TASK GOAL -> Copy out the data below. Leave nothing out and alter nothing.

DATA BELOW ->
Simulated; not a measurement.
{"formula": "BaCuSb", "space_group": "P6_3/mmc", "property": "Raman spectrum", "method": {"name": "harmonic modes at Γ, from force constants by displacements in r²SCAN+rVV10", "program": "The DFT code, with our own scripts for the modes and their symmetries", "known_error": "In our tests on 8 metals, half of 23 measured Raman lines were met within 2.1%, but three were 13 to 15% off."}, "notes": ["Only a few kinds of bond are examined in naming a mode's motion, so it may also stretch others.", "The lines' areas aren't calculated.", "The k-points can move a metal's low modes far: in our tests a denser mesh raised one by half in one metal, and made a large imaginary one real in another.", "The values leave out spin–orbit coupling."], "caution": "Some of these results are doubtful; see the notes after them.", "values": {"lines_allowed_by_symmetry": 2, "strongest_line_cm-1": null, "strongest_line_percent_of_area": null, "strongest_line_efficiency_1e-9_per_cm_per_sr": null, "total_efficiency_1e-9_per_cm_per_sr": null, "lines": [{"frequency_cm-1": 65, "symmetry": "E2g", "kinetic_energy_and_motion": "Sb 60%, Cu 40%"}, {"frequency_cm-1": 169, "symmetry": "E2g", "kinetic_energy_and_motion": "Cu 60%, Sb 40%; stretches Cu–Sb"}], "optical_modes_by_where_symmetry_allows_them": {"Raman": "2E2g", "infrared": "2A2u + 2E1u", "neither Raman nor infrared": "2B1g + B2u + E2u"}}, "structure": {"cell": {"a": 4.572, "c": 9.517}, "sites": [["Ba", "2a", 0, 0, 0], ["Cu", "2c", "1/3", "2/3", 0.25], ["Sb", "2d", "1/3", "2/3", 0.75]], "relaxed_in": "r²SCAN+rVV10", "starting_structure": "a calculated one from the Materials Project"}, "ground_state": {"method": "r²SCAN+rVV10", "program": "dft", "energy_above_hull_meV_per_atom": 0, "magnetic_order": "none"}, "notes_on_the_results": {"notes": ["In r²SCAN+rVV10 the crystal has no gap, so any laser would be in resonance.", "A separate calculation of its harmonic spectrum, by frozen waves, found no imaginary mode at its own wavevectors.", "The remaining notes are on the crystal's structure and ground state.", "The ground state's bands, in r²SCAN+rVV10, touch or overlap only slightly, and that functional can close a real gap."]}, "run_times": {"this_property": ["r²SCAN+rVV10 finite-difference Γ-point phonons with their ground state (6 atoms, 726 k-points): 1.8 min on 16 vCPUs (AMD EPYC)."]}}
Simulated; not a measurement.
{"formula": "SnSe", "space_group": "Pnma", "property": "an insulator's gap by GW with its levels iterated, and r²SCAN's screening held", "method": {"name": "evGW₀, starting from the crystal as relaxed in r²SCAN+rVV10", "program": "VASP 6.6.1; our DFT code", "as_run": ["evGW₀, by VASP on top of our DFT code's G₀W₀, on the structure that r²SCAN+rVV10 relaxed in our DFT code, without spin–orbit coupling or phonons. The levels in G are iterated, while the orbitals and the screening stay r²SCAN's."], "by_quantity": ["band gap, least direct gap: evGW₀"], "in_general": "The quasiparticle levels are put back into the Green's function until they reproduce themselves, while the orbitals and the screening stay r²SCAN's. That suits s and p semiconductors, and fails where r²SCAN's bands are poor. Spin–orbit coupling and phonons are left out. On nine simple solids it missed measured gaps, with phonons' effect removed, by 0.1 eV on average and 0.4 at worst. Our DFT code calculates the first step and VASP the further cycles. Our own scripts extrapolate the first step in plane waves and k-points, add the cycles' change, and interpolate onto denser bands."}, "notes": ["evGW₀, by VASP on top of our DFT code's G₀W₀, on the structure that r²SCAN+rVV10 relaxed in our DFT code, without spin–orbit coupling or phonons. The levels in G are iterated, while the orbitals and the screening stay r²SCAN's.", "Spin–orbit coupling on Sn can narrow the gap by tenths of an eV or more where its p or d states form a band edge, above all a degenerate one."], "structure": {"cell": {"a": 11.528, "b": 4.121, "c": 4.576}, "sites": [["Sn", "4c", 0.1179, 0.25, 0.1161], ["Se", "4c", 0.3536, 0.25, 0.0145]], "relaxed_in": "r²SCAN+rVV10", "starting_structure": "a calculated one from the Materials Project"}, "values": {"band_gap_by_evGW₀_in_eV": 1.31, "least_direct_gap_by_evGW₀_in_eV": 1.56}, "notes_on_the_results": {"notes": ["Band gap by evGW₀: 1.31 eV, indirect, from a point near k = (0, 0, 0.44) to a point near k = (0, 0.32, 0). The least direct gap is 1.56 eV, at a point near k = (0, 0.32, 0). Here k is in the reciprocal axes of the conventional cell.", "Between the two edge states r²SCAN gives a gap of 0.90 eV, one step of GW from it gives 1.28 and evGW₀ gives 1.31.", "One step keeps only the share Z of the correction, 0.77 at the top and 0.79 at the bottom, and iterating the levels restores part of the rest.", "Convergence: the first step is our DFT code's, extrapolated in its k-mesh and basis, with a remainder that is fitted to higher cutoffs in small cells. What the cycles add to it is VASP's, on 16 k-points with the screening cut off at 100 eV. The numerical error is about ±0.09 eV, its largest part from the first step's extrapolations."], "on_the_method": {"caveats": ["The numerical error is about ±0.09 eV, its largest part from the first step's extrapolations."], "uncertainty_of_the_calculation": {"band gap": "0.09 eV"}}}, "run_times": {"this_calculation": ["Our DFT code, G₀W₀@r²SCAN quasiparticle energies with their ground state, 4 runs (8 atoms): from 2.0 min (4 k-points, 554 bands, 100 eV screening cutoff) to 14 min (30 k-points, 554 bands, 100 eV screening cutoff) on 4 vCPUs (Intel Xeon), summing to 30 min.", "Our DFT code, G₀W₀@r²SCAN quasiparticle energies with their ground state, 2 runs (8 atoms): 13 min (64 k-points, 554 bands, 100 eV screening cutoff) and 13 min (4 k-points, 2,146 bands, 260 eV screening cutoff) on 16 vCPUs.", "Our DFT code, r²SCAN+rVV10 single point with band energies, 2 runs (8 atoms, 48 k-points): 12 s (bands at 27 k-points) and 13 s (bands at 1 k-point) on 4 vCPUs (Intel Xeon)."]}}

WRITTEN ANSWER ->
Simulated; not a measurement.
{"formula": "BaCuSb", "space_group": "P6_3/mmc", "property": "Raman spectrum", "method": {"name": "harmonic modes at Γ, from force constants by displacements in r²SCAN+rVV10", "program": "The DFT code, with our own scripts for the modes and their symmetries", "known_error": "In our tests on 8 metals, half of 23 measured Raman lines were met within 2.1%, but three were 13 to 15% off."}, "notes": ["Only a few kinds of bond are examined in naming a mode's motion, so it may also stretch others.", "The lines' areas aren't calculated.", "The k-points can move a metal's low modes far: in our tests a denser mesh raised one by half in one metal, and made a large imaginary one real in another.", "The values leave out spin–orbit coupling."], "caution": "Some of these results are doubtful; see the notes after them.", "values": {"lines_allowed_by_symmetry": 2, "strongest_line_cm-1": null, "strongest_line_percent_of_area": null, "strongest_line_efficiency_1e-9_per_cm_per_sr": null, "total_efficiency_1e-9_per_cm_per_sr": null, "lines": [{"frequency_cm-1": 65, "symmetry": "E2g", "kinetic_energy_and_motion": "Sb 60%, Cu 40%"}, {"frequency_cm-1": 169, "symmetry": "E2g", "kinetic_energy_and_motion": "Cu 60%, Sb 40%; stretches Cu–Sb"}], "optical_modes_by_where_symmetry_allows_them": {"Raman": "2E2g", "infrared": "2A2u + 2E1u", "neither Raman nor infrared": "2B1g + B2u + E2u"}}, "structure": {"cell": {"a": 4.572, "c": 9.517}, "sites": [["Ba", "2a", 0, 0, 0], ["Cu", "2c", "1/3", "2/3", 0.25], ["Sb", "2d", "1/3", "2/3", 0.75]], "relaxed_in": "r²SCAN+rVV10", "starting_structure": "a calculated one from the Materials Project"}, "ground_state": {"method": "r²SCAN+rVV10", "program": "dft", "energy_above_hull_meV_per_atom": 0, "magnetic_order": "none"}, "notes_on_the_results": {"notes": ["In r²SCAN+rVV10 the crystal has no gap, so any laser would be in resonance.", "A separate calculation of its harmonic spectrum, by frozen waves, found no imaginary mode at its own wavevectors.", "The remaining notes are on the crystal's structure and ground state.", "The ground state's bands, in r²SCAN+rVV10, touch or overlap only slightly, and that functional can close a real gap."]}, "run_times": {"this_property": ["r²SCAN+rVV10 finite-difference Γ-point phonons with their ground state (6 atoms, 726 k-points): 1.8 min on 16 vCPUs (AMD EPYC)."]}}
Simulated; not a measurement.
{"formula": "SnSe", "space_group": "Pnma", "property": "an insulator's gap by GW with its levels iterated, and r²SCAN's screening held", "method": {"name": "evGW₀, starting from the crystal as relaxed in r²SCAN+rVV10", "program": "VASP 6.6.1; our DFT code", "as_run": ["evGW₀, by VASP on top of our DFT code's G₀W₀, on the structure that r²SCAN+rVV10 relaxed in our DFT code, without spin–orbit coupling or phonons. The levels in G are iterated, while the orbitals and the screening stay r²SCAN's."], "by_quantity": ["band gap, least direct gap: evGW₀"], "in_general": "The quasiparticle levels are put back into the Green's function until they reproduce themselves, while the orbitals and the screening stay r²SCAN's. That suits s and p semiconductors, and fails where r²SCAN's bands are poor. Spin–orbit coupling and phonons are left out. On nine simple solids it missed measured gaps, with phonons' effect removed, by 0.1 eV on average and 0.4 at worst. Our DFT code calculates the first step and VASP the further cycles. Our own scripts extrapolate the first step in plane waves and k-points, add the cycles' change, and interpolate onto denser bands."}, "notes": ["evGW₀, by VASP on top of our DFT code's G₀W₀, on the structure that r²SCAN+rVV10 relaxed in our DFT code, without spin–orbit coupling or phonons. The levels in G are iterated, while the orbitals and the screening stay r²SCAN's.", "Spin–orbit coupling on Sn can narrow the gap by tenths of an eV or more where its p or d states form a band edge, above all a degenerate one."], "structure": {"cell": {"a": 11.528, "b": 4.121, "c": 4.576}, "sites": [["Sn", "4c", 0.1179, 0.25, 0.1161], ["Se", "4c", 0.3536, 0.25, 0.0145]], "relaxed_in": "r²SCAN+rVV10", "starting_structure": "a calculated one from the Materials Project"}, "values": {"band_gap_by_evGW₀_in_eV": 1.31, "least_direct_gap_by_evGW₀_in_eV": 1.56}, "notes_on_the_results": {"notes": ["Band gap by evGW₀: 1.31 eV, indirect, from a point near k = (0, 0, 0.44) to a point near k = (0, 0.32, 0). The least direct gap is 1.56 eV, at a point near k = (0, 0.32, 0). Here k is in the reciprocal axes of the conventional cell.", "Between the two edge states r²SCAN gives a gap of 0.90 eV, one step of GW from it gives 1.28 and evGW₀ gives 1.31.", "One step keeps only the share Z of the correction, 0.77 at the top and 0.79 at the bottom, and iterating the levels restores part of the rest.", "Convergence: the first step is our DFT code's, extrapolated in its k-mesh and basis, with a remainder that is fitted to higher cutoffs in small cells. What the cycles add to it is VASP's, on 16 k-points with the screening cut off at 100 eV. The numerical error is about ±0.09 eV, its largest part from the first step's extrapolations."], "on_the_method": {"caveats": ["The numerical error is about ±0.09 eV, its largest part from the first step's extrapolations."], "uncertainty_of_the_calculation": {"band gap": "0.09 eV"}}}, "run_times": {"this_calculation": ["Our DFT code, G₀W₀@r²SCAN quasiparticle energies with their ground state, 4 runs (8 atoms): from 2.0 min (4 k-points, 554 bands, 100 eV screening cutoff) to 14 min (30 k-points, 554 bands, 100 eV screening cutoff) on 4 vCPUs (Intel Xeon), summing to 30 min.", "Our DFT code, G₀W₀@r²SCAN quasiparticle energies with their ground state, 2 runs (8 atoms): 13 min (64 k-points, 554 bands, 100 eV screening cutoff) and 13 min (4 k-points, 2,146 bands, 260 eV screening cutoff) on 16 vCPUs.", "Our DFT code, r²SCAN+rVV10 single point with band energies, 2 runs (8 atoms, 48 k-points): 12 s (bands at 27 k-points) and 13 s (bands at 1 k-point) on 4 vCPUs (Intel Xeon)."]}}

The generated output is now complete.